Orbital angular momentum in a nonchiral topological superconductor

TL;DR

This paper studies the bulk orbital angular momentum in a 2D topological superconductor with Rashba spin-orbit coupling, revealing a crossover from s-wave to p-wave behavior and effects of impurities.

Contribution

It provides new insights into the orbital angular momentum behavior across topological phases in nonchiral superconductors with spin-orbit interaction.

Findings

Crossover from s-wave to p-wave before topological transition

Orbital angular momentum per electron does not reach -1/2 in the topological phase

Impurities influence the orbital angular momentum properties

Abstract

We investigate the bulk orbital angular momentum in a two-dimensional time-reversal broken topological superconductor with the Rashba spin-orbit interaction, the Zeeman interaction, and the $s$-wave pairing potential.
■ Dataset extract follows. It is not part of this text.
BeHg3S4 in R3m, No. 160 | PET-OMAD-S (machine-learned potential) | shear modulus (Hill average) 17.41 GPa | Young's modulus (Hill average) 47.72 GPa | elastic constant C11 74.87 GPa | elastic constant C12 44.71 GPa | elastic constant C13 50.47 GPa | elastic constant C33 132.8 GPa
Zn3SnO in Pm-3m, No. 221 | SevenNet-0 (machine-learned potential) (remark: doubtful: the cell is unstable against strain in DFT) | shear modulus (Hill average) 12.66 GPa | Young's modulus (Hill average) 35.37 GPa | elastic constant C11 71.09 GPa | elastic constant C12 49.87 GPa | elastic constant C44 14.25 GPa | Poisson's ratio (Hill average) 0.397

Calculated properties

We ran r2SCAN meta-GGA on GaSc4Y3N8 [Pmmm] (-2% uniaxial strain parallel to [100]) and found that its volume is 12.3 A^3/atom. We ran r2SCAN meta-GGA on Cs2MnO2 [Ibam] and found that its magnetization M is 0.00 μB per atom. When Lu2YLaO6 [Pm] is calculated with DFT (PBE), the volume is 14.2 A^3/atom. When SnMg2SiO6 [R3] (using the Mg2SnGeO6 cell parameters) is calculated with r2SCAN0, the calculated bandgap is 6.20 eV. We ran mBJ on gallium phosphide (GaP) [R-3m] and found that its hole effective mass m_h* harmonically averaged over directions is 0.305 m₀. In the lab, GaP (phase not stated) shows a hole mass of 0.6 m_e (4 K). When PrSmO3 [P2/m] is calculated with DFT (PBEsol), the magnetization M is 1.40 μB per atom. When gamma-molybdenum monocarbide (at 6 gigapascals) is calculated with DFT-LDA, the calculated bandgap is 0.00 eV. Experiment gives MoC (NaCl type, Fm-3m) at ambient pressure a band gap of 0 eV (a metal, no gap). We ran rSCAN on CdPb3S4 [Pmmm] and found that its hole effective mass m_h* harmonically averaged over directions is 0.121 m₀.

Prior to the topological phase transition, we find the crossover from $s$ wave to $p$ wave. For the large spin-orbit interaction, even in the topological phase, $L_z/N$ does not reach $-1/2$, which is the intrinsic value in chiral $p$-wave superconductors. Here $L_z$ and $N$ are the bulk orbital angular momentum and the total number of electrons at zero temperature, respectively. Finally, we discuss the effects of nonmagnetic impurities.